As for his personal life… his taste in women is indeed fine, but to be continuously in the headlines for it must make it rather difficult to concentrate on real matters of state in this modern media age.

But perhaps that doesn’t matter. Berlusconi has never been about anything other than feathering his own nest. The Italian people seem to appreciate that level of honesty in their politicians. They know they’re all crooks, so why not elect someone who is rotten to the core, but at least has fun with it and keeps everyone entertained in the process.
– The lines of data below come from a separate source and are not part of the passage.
Relaxed point defects in Ca3GeO (Pnma)

Each is one defect in a periodic cell, named by the atoms that it adds and removes. Nearby atoms may have rearranged, and its site needn't be the most stable one. Unless it was free, the lattice is the bulk crystal's, which may come from another functional.

O in place of one Ge atom (Ca48Ge15O17, charge +1, atomic moments summing to 0.3 μB), relaxed in r2SCAN+rVV10:
80
Lattice="-13.2497 0 0 -6.6249 9.377 6.6468 -6.6249 9.377 -6.6468" pbc="T T T"
O -13.271 9.396 -6.629
Ca -8.524 9.036 -5.23
Ca -15.165 9.283 -5.163
Ca -11.791 9.381 -4.768
Ca -18.61 9.412 -4.662
O -20.632 10.641 -4.094
Ca -9.532 11.674 -3.646
Ca -16.39 11.755 -3.371
O -9.942 4.684 -3.294
Ge -13.271 7.025 -3.337
Ge -6.614 6.982 -3.299
O -16.614 9.416 -3.282
O -9.954 9.356 -3.327
Ge -13.248 11.737 -3.327
Ca -16.629 7.039 -3.216
Ca -10.077 7.039 -3.051
Ca -7.931 9.517 -2.082
Ca -14.665 9.421 -1.86
Ca -5.059 4.547 -1.754
Ca -11.614 13.747 -1.762
Ca -11.686 4.368 -1.676
Ca -14.982 4.577 -1.567
Ca -8.369 4.622 -1.579
Ca -18.199 14.092 -1.644
Ca -14.924 14.065 -1.585
Ca -11.332 9.673 -1.489
Ca -21.623 14.172 -1.521
Ca -17.874 9.407 -1.319
Ca -13.082 7.055 -0.276
Ca -6.596 7.043 -0.152
Ca -13.046 16.423 -0.225
O -19.83 9.417 -0.054
Ge -16.608 16.336 -0.054
Ge -3.33 2.357 -0.037
O -6.625 4.686 -0.002
Ge -16.567 7.018 -0.009
Ge -9.939 7.041 0.022
O -13.221 9.387 -0.01
Ge -16.554 11.763 -0.018
Ge -9.801 11.791 -0.03
O -19.856 14.091 0.016
O -13.216 14.061 -0.008
Ge -23.171 16.418 0.003
Ca -19.805 16.455 -0.032
Ca -6.696 2.339 0.135
Ge -9.967 2.415 0.14
O -13.266 4.681 0.075
Ca -13.397 11.722 0.202
Ca -19.867 11.752 0.233
Ca -13.521 2.291 0.489
Ca -8.46 9.296 1.396
Ca -15.048 9.172 1.519
Ca -4.875 4.689 1.579
Ca -11.457 4.875 1.567
Ca -11.502 14.135 1.564
Ca -18.143 14.176 1.646
Ca -8.178 4.83 1.742
Ca -14.88 5.168 1.683
Ca -14.829 14.304 1.735
Ca -11.762 9.279 1.833
Ca -21.441 14.198 1.771
Ca -18.421 9.314 1.896
Ca -16.452 11.724 3.092
Ca -9.905 11.72 3.174
O -16.483 4.675 3.304
O -9.922 4.712 3.338
Ge -6.629 7.01 3.305
O -16.573 9.39 3.346
O -9.922 9.395 3.297
Ge -19.853 11.74 3.307
Ge -13.258 11.704 3.314
O -9.937 14.064 3.322
Ge -13.219 7.015 3.37
Ca -9.887 7.075 3.459
Ca -16.76 7.061 3.556
Ca -14.737 9.397 4.816
Ca -8.073 9.49 4.782
Ca -11.427 9.49 5.15
Ca -18.051 9.683 5.234
O -6.631 9.363 6.619

O in place of one Ca atom (Ca47Ge16O17, charge -2), loosely relaxed in r2SCAN+rVV10:
80
Lattice="-13.2497 0 0 -6.6249 9.377 6.6468 -6.6249 9.377 -6.6468" pbc="T T T"
Ca -8.358 9.328 -5.099
Ca -14.994 9.403 -5.077
Ca -18.284 8.995 -4.933
Ca -11.665 9.238 -4.939
O -19.122 12.909 -4.09
Ca -16.979 11.879 -3.739
Ca -10.024 11.733 -3.503
O -16.582 9.388 -3.364
Ge -13.235 11.732 -3.365
Ge -6.63 7.018 -3.316
Ge -13.214 7.056 -3.342
O -9.938 9.387 -3.347
O -23.135 14.064 -3.316
O -16.486 14.081 -3.264
Ca -9.908 7.038 -3.195
Ge -20.019 11.417 -3.194
Ca -16.363 7.038 -3.131
Ca -18.51 14.057 -2.163
Ca -11.782 14.02 -1.864
Ca -5.071 4.67 -1.805
Ca -14.849 9.638 -1.775
Ca -8.281 9.461 -1.67
Ca -11.632 4.634 -1.637
Ca -8.343 4.561 -1.616
Ca -18.112 9.398 -1.589
Ca -11.555 9.437 -1.629
Ca -15.092 13.828 -1.567
Ca -15.03 4.462 -1.479
Ca -21.802 13.937 -1.4
Ca -13.387 16.418 -0.283
Ca -19.944 16.419 -0.175
Ge -9.847 2.275 -0.106
O -13.324 4.691 -0.095
Ca -13.187 6.976 -0.074
Ca -6.692 7.026 -0.109
Ge -9.874 7.135 -0.077
O -19.891 14.066 -0.063
O -13.219 0.016 0
O -6.617 0.012 -0.009
Ge -3.334 2.322 -0.001
O -6.614 4.695 -0.023
Ge -16.545 7.057 -0.023
O -19.864 9.382 -0.007
O -13.244 9.395 -0.018
Ge -16.579 11.704 0.003
Ge -9.968 11.716 0.013
O -13.25 14.082 -0.032
Ge -23.179 16.412 -0.019
Ge -16.555 16.434 -0.038
Ca -6.542 2.366 0.144
Ca -19.76 11.731 0.119
Ca -13.158 11.743 0.158
Ca -12.899 2.488 0.436
Ca -4.778 4.842 1.505
Ca -14.977 9.301 1.547
Ca -18.066 14.218 1.454
Ca -11.458 14.273 1.513
Ca -8.323 9.331 1.615
Ca -8.344 4.749 1.674
Ca -18.277 9.238 1.722
Ca -11.645 9.281 1.705
Ca -21.328 14.127 1.843
Ca -14.773 14.169 1.755
Ca -14.406 4.746 1.941
Ca -16.625 11.737 3.149
Ca -10.019 11.746 3.135
Ca -9.928 6.996 3.337
Ge -6.611 7.045 3.271
O -16.559 9.387 3.296
O -9.93 9.404 3.311
Ge -19.848 11.737 3.285
Ge -13.226 11.766 3.288
O -23.168 14.082 3.305
O -16.55 14.076 3.295
Ca -16.453 7.033 3.434
Ge -13.287 7.2 3.366
Ca -14.811 9.554 4.877
Ca -8.189 9.647 4.928
Ca -11.503 9.422 5.048
Ca -18.134 9.489 5.053

O in place of one Ca atom (Ca47Ge16O17, charge -4), loosely relaxed in r2SCAN+rVV10:
80
Lattice="-13.2497 0 0 -6.6249 9.377 6.6468 -6.6249 9.377 -6.6468" pbc="T T T"
Ca -18.211 9.039 -5.017
Ca -11.56 9.264 -5.02
Ca -14.928 9.499 -5.017
Ca -8.24 9.251 -4.895
Ca -17.237 12.053 -4.009
Ca -9.856 11.751 -3.523
Ge -13.321 7.175 -3.441
O -16.629 9.443 -3.39
Ge -13.134 11.76 -3.39
O -9.923 4.701 -3.269
Ge -6.649 6.993 -3.324
O -9.967 9.355 -3.313
O -16.445 14.042 -3.207
Ca -10.013 6.994 -3.078
Ca -16.408 7.103 -3.133
Ge -20.104 11.513 -3.035
Ca -11.69 9.527 -1.751
Ca -11.615 14.056 -1.766
Ca -14.934 4.381 -1.732
Ca -8.227 4.551 -1.702
Ca -4.983 4.689 -1.745
Ca -18.284 9.52 -1.711
Ca -15.034 9.868 -1.748
Ca -14.918 13.741 -1.663
Ca -21.577 13.921 -1.606
Ca -18.17 14.01 -1.593
Ca -8.391 9.458 -1.542
Ca -11.331 4.688 -0.522
Ca -13.607 7.12 -0.37
O -13.533 4.948 -0.274
Ge -9.66 2.133 -0.218
Ca -13.444 16.366 -0.232
Ge -3.333 2.273 -0.065
Ca -6.624 7.034 -0.095
Ge -16.67 7.175 -0.067
O -13.309 9.46 -0.062
Ca -19.921 16.415 -0.051
Ca -6.515 2.335 0.039
O -6.56 4.684 -0.018
Ge -9.796 7.176 0.016
O -6.638 9.37 0.046
Ge -9.98 11.742 0.021
O -13.263 14.064 -0.014
Ge -23.192 16.375 -0.036
Ge -16.594 16.395 0.015
O -13.251 18.705 0.004
Ge -16.617 11.763 0.126
O -19.892 14.061 0.057
Ca -13.149 2.34 0.178
Ca -19.877 11.705 0.15
Ca -13.074 11.763 0.219
O -11.93 3.767 1.368
Ca -4.694 4.78 1.505
Ca -11.619 9.159 1.589
Ca -14.955 9.485 1.61
Ca -21.614 14.14 1.628
Ca -15.012 14.105 1.64
Ca -11.623 14.306 1.631
Ca -8.206 4.682 1.719
Ca -18.213 9.279 1.661
Ca -8.249 9.272 1.734
Ca -13.832 4.716 1.929
Ca -18.364 14.154 1.921
Ca -10.086 11.687 3.127
Ca -10.048 6.886 3.247
O -16.499 4.693 3.326
Ca -16.363 6.995 3.28
Ge -6.597 7.01 3.3
O -9.968 9.328 3.286
O -16.557 9.364 3.301
Ge -19.931 11.636 3.303
Ge -13.218 11.739 3.295
O -9.976 14.086 3.274
Ca -16.752 11.763 3.399
Ge -13.253 7.205 3.457
Ca -14.832 9.444 4.917
Ca -18.175 9.313 4.996
Ca -11.566 9.344 4.966
Ca -8.318 9.504 4.991
O -13.205 9.371 6.633

Ge in place of one O atom (Ca48Ge17O15, charge -2), loosely relaxed in r2SCAN+rVV10:
80
Lattice="-13.2497 0 0 -6.6249 9.377 6.6468 -6.6249 9.377 -6.6468" pbc="T T T"
Ca -8.707 8.944 -5.184
Ca -15.107 9.271 -5.173
Ca -11.834 9.272 -4.778
Ca -18.398 8.926 -4.581
Ca -16.704 11.71 -3.58
Ca -9.826 11.704 -3.585
O -9.939 4.689 -3.324
O -3.314 4.688 -3.324
Ge -13.291 7.028 -3.342
O -16.516 9.365 -3.27
O -9.993 9.357 -3.275
Ge -13.199 11.718 -3.338
Ge -6.705 6.89 -3.157
Ge -19.816 11.782 -3.084
Ca -16.383 7.007 -3.029
Ca -10.067 6.999 -3.003
Ca -8.097 9.449 -1.857
Ca -14.736 9.627 -1.815
Ca -14.864 4.406 -1.69
Ca -8.227 4.57 -1.702
Ca -14.896 13.751 -1.711
Ca -21.486 13.974 -1.699
Ca -11.556 4.4 -1.603
Ca -4.949 4.603 -1.625
Ca -11.521 13.742 -1.627
Ca -18.181 13.971 -1.61
Ca -11.435 9.607 -1.483
Ca -18.025 9.499 -1.432
Ca -13.195 16.257 -0.628
Ca -13.236 7.041 -0.338
Ca -19.874 16.402 -0.157
Ca -6.605 7.019 -0.115
O -6.627 0 -0.002
Ge -3.372 2.419 0.012
Ge -9.755 2.498 0.027
O -6.617 4.682 0.002
O -13.256 4.753 0.02
Ge -16.586 7.028 0.008
Ge -10 7.038 0.015
O -13.251 9.376 0
O -6.626 9.378 -0.001
Ge -16.501 11.711 -0.015
Ge -9.913 11.725 -0.008
O -13.247 14.001 -0.02
O -19.887 14.072 -0.004
Ge -23.129 16.333 -0.01
Ge -16.737 16.266 -0.027
Ca -19.893 11.735 0.12
Ca -6.622 2.352 0.159
Ca -13.268 11.712 0.333
Ca -13.308 2.496 0.626
Ca -8.472 9.255 1.437
Ca -15.069 9.145 1.478
Ca -8.317 4.785 1.615
Ca -14.983 5.014 1.625
Ca -21.551 14.15 1.627
Ca -14.95 14.353 1.599
Ca -5.017 4.781 1.698
Ca -11.609 5.003 1.711
Ca -18.274 14.184 1.698
Ca -11.638 14.348 1.688
Ca -11.765 9.125 1.815
Ca -18.408 9.304 1.857
Ca -10.115 11.745 3.03
Ca -16.439 11.755 3
Ge -6.689 6.969 3.088
Ge -19.799 11.865 3.155
O -9.94 4.687 3.322
O -3.314 4.688 3.323
Ge -13.302 7.039 3.335
O -16.509 9.396 3.271
O -9.986 9.387 3.27
Ge -13.209 11.724 3.343
Ca -16.678 7.05 3.583
Ca -9.798 7.042 3.582
Ca -8.102 9.826 4.576
Ca -14.671 9.48 4.776
Ca -11.392 9.48 5.174
Ca -17.799 9.803 5.177
Ge -6.622 9.373 6.644

Ge in place of one O atom (Ca48Ge17O15, charge -1, atomic moments summing to 0.5 μB), loosely relaxed in r2SCAN+rVV10:
80
Lattice="-13.2497 0 0 -6.6249 9.377 6.6468 -6.6249 9.377 -6.6468" pbc="T T T"
Ca -15.107 9.284 -5.163
Ca -8.697 8.9 -5.122
Ca -11.837 9.28 -4.77
Ca -18.397 8.983 -4.531
Ca -16.692 11.718 -3.563
Ca -9.806 11.698 -3.574
Ge -13.294 7.027 -3.351
Ge -13.203 11.72 -3.355
O -9.939 4.689 -3.323
O -3.313 4.687 -3.323
O -16.519 9.368 -3.257
O -9.997 9.351 -3.27
Ge -6.704 6.907 -3.174
Ge -19.819 11.772 -3.11
Ca -16.38 7.009 -3.022
Ca -10.085 6.993 -2.994
Ca -8.099 9.44 -1.845
Ca -14.73 9.634 -1.816
Ca -14.855 4.409 -1.688
Ca -8.229 4.577 -1.694
Ca -14.912 13.729 -1.704
Ca -21.497 13.977 -1.697
Ca -11.555 4.416 -1.613
Ca -4.946 4.59 -1.635
Ca -11.535 13.719 -1.637
Ca -18.2 13.97 -1.625
Ca -11.434 9.623 -1.476
Ca -18.02 9.507 -1.414
Ca -13.245 16.22 -0.622
Ca -13.235 7.045 -0.343
Ca -19.878 16.408 -0.15
Ca -6.596 7.018 -0.116
O -6.626 0 0.001
Ge 0 0 0
Ge -3.278 2.348 0.002
Ge -9.775 2.49 0.038
O -6.599 4.675 0.003
O -13.245 4.76 0.026
Ge -16.595 7.012 0.005
Ge -9.997 7.043 0.008
O -13.251 9.376 0
O -6.626 9.377 0.001
Ge -16.504 11.71 -0.011
Ge -9.906 11.741 -0.007
O -13.257 13.993 -0.026
O -19.902 14.08 -0.003
Ge -16.727 16.262 -0.039
Ge -23.223 16.406 -0.004
Ca -6.626 2.346 0.147
Ca -19.906 11.737 0.114
Ca -13.265 11.708 0.343
Ca -13.255 2.533 0.621
Ca -8.483 9.248 1.413
Ca -15.068 9.131 1.477
Ca -8.304 4.782 1.623
Ca -14.966 5.033 1.638
Ca -21.558 14.162 1.633
Ca -14.947 14.335 1.614
Ca -5.003 4.774 1.698
Ca -11.589 5.023 1.704
Ca -18.272 14.174 1.694
Ca -11.645 14.343 1.688
Ca -11.77 9.121 1.814
Ca -18.401 9.314 1.845
Ca -10.122 11.743 3.018
Ca -16.416 11.761 2.993
Ge -6.684 6.98 3.108
Ge -19.799 11.847 3.174
O -9.938 4.688 3.323
O -3.313 4.689 3.324
O -16.504 9.403 3.27
O -9.982 9.385 3.257
Ge -13.207 11.727 3.349
Ge -13.3 7.034 3.353
Ca -9.811 7.035 3.56
Ca -16.696 7.056 3.574
Ca -8.102 9.773 4.529
Ca -14.663 9.474 4.771
Ca -17.804 9.854 5.122
Ca -11.397 9.47 5.161

Ge in place of one Ca atom (Ca47Ge17O16, charge -2), relaxed in r2SCAN+rVV10:
80
Lattice="-13.2497 0 0 -6.6249 9.377 6.6468 -6.6249 9.377 -6.6468" pbc="T T T"
Ca -18.215 9.23 -4.988
Ca -11.601 9.32 -4.981
Ca -8.299 9.336 -5.015
Ca -14.914 9.39 -4.981
Ca -16.85 11.909 -3.559
Ge -13.272 7.081 -3.378
Ca -9.949 11.723 -3.432
O -9.929 4.689 -3.31
Ge -6.639 7.074 -3.33
O -16.574 9.414 -3.337
O -9.941 9.372 -3.334
Ge -13.144 11.649 -3.345
Ca -9.935 7.032 -3.243
Ca -16.494 7.051 -3.204
Ge -19.951 11.574 -3.2
O -16.193 14.052 -3.17
Ca -14.676 4.55 -2.048
Ca -8.065 4.632 -1.881
Ca -14.506 13.927 -1.901
Ca -21.31 14.019 -1.887
Ca -11.615 9.388 -1.679
Ca -14.891 9.515 -1.691
Ca -18.181 9.449 -1.633
Ca -8.306 9.438 -1.634
Ca -4.753 4.622 -1.472
Ca -17.842 13.991 -1.391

Meanwhile, Berlusconi’s media empire, enhanced by years of legislation in its favour, keeps the populace distracted with an agenda that is almost unceasingly in his favour. And where his media organisations lead, the rest of them follow, even ones that are apparently neutral as they are owned by the state.

Berlusconi’s presence is such that any kind of attack on him now is brushed aside as a mere inconvenience;
the usual suspects “in the establishment” once more trying to get one over an old enemy. He has this marvellous way of diminishing his opponents by accusing them of trying to settle old scores and turning everything personal. It usually works.

The sad part of all this is that there is almost nothing anyone can do. This is democracy. It isn’t easy. It throws up results we don’t like.

The last refuge of the left is usually to say democracy isn’t always right. Even more so now in the modern media age, where celebrity, personality and trivial facts are what’s important to the media. Like it or not, Cameron will win the next British election largely because he is seen as “more in touch” with the British people than Gordon Brown. More likeable. More personable. Less aloof.

And so it worked for Berlusconi.

Democracy is distorted by such manipulation of the agenda. Even more so in the case of Berlusconi because of his media empire.

There is, however, one saving grace.

Maybe the Italians are – finally – starting to see the light.

Let’s hope that democracy gets it right in the end.